I don't quite understand this reasoning and the nature of $\theta$ as a random variable. The dependence of $\theta$ and $x$ is not straightforward, but it looks like to compute $p(\theta \mid x)$ we need to marginalize over all $y$. Would appreciate if someone explains the intuition behind it.
It's been long time, but I think I figured it out. Strictly speaking, the presented derivation is wrong, because $X$ and $y$ are not independent. To see this, imagine a non-ML algorithm that tries to predict $y$ given just $X$. If it's just a little bit better than random guess, this means that $X$ contains information about $y$.
Consequently, $\theta$ that naturally depends on $(X, y)$ is not independent of $X$, in general, and it's not difficult to come up with an example when $y$ can be simply computed from $X$, thus $\theta$ can also be determined from $X$ alone (just fix the random seed and you have a deterministic algorithm).

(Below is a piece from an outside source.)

{"formula": "alpha-GeSe", "case": "interstitial Cr", "xc": "HSE06", "remark": "a lower state may be missing; a further charge may be stable; this method missed its lab check", "highest stable charge [e]": 2, "lowest stable charge [e]": 0.00}
{"formula": "Sc segregated at the Σ5 (310)[001] symmetric tilt grain boundary in bcc Mo", "case": "solute at its minimum-energy site, area per solute 0.78 nm²", "xc": "r²SCAN", "shortest Sc-Mo distance from the solute [Å]": 2.70, "Bader charge of the Sc solute [e]": 1.38, "Voronoi volume of the Sc solute [Å³]": 18.4}
{"formula": "bare Ir(111) surface", "case": "surface Ir atom (bonded to 9 Ir, and to B of the adsorbate; 0.1 Å above the adsorbate-free surface's top heavy atom) beside intact adsorbed BCl3, coverage = 0.98/nm2", "xc": "r2SCAN on r2SCAN+rVV10 geometries", "remark": "at best metastable, as a reacted form is lower", "Bader charge of Ir (ground state) [e]": -0.19, "Bader charge of Ir (with the core hole, counting its charge) [e]": -0.36}
{"formula": "the (212) twin boundary in monoclinic HfO2", "xc": "r²SCAN", "remark": "not checked against measurements", "grain boundary energy [J/m²]": 1.548, "excess volume per area [Å]": 0.44}
{"formula": "polar orthorhombic (Pca21) Hf0.5Zr0.5O2 with Ta on 6.25% of the cation sites and N on 3.12% of the anion sites", "case": "stress-free, one quasi-random Hf15Zr15Ta2O62N2 cell", "xc": "r2SCAN+rVV10", "density [g/cm³]": 8.437, "effective polar phonon frequency [cm-1]": 311}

I think the assumption that $X$ and $\theta$ are independent should've been stated explicitly, and that would resolve the issue. Despite not being true in all cases, in most real-world problems it seems reasonable and not far fetched. After all, the process to compute $\theta$ is usually stochastic and involves so many operations that $\theta$ value seems totally uncorrelated, which makes our target equation valid with very good precision.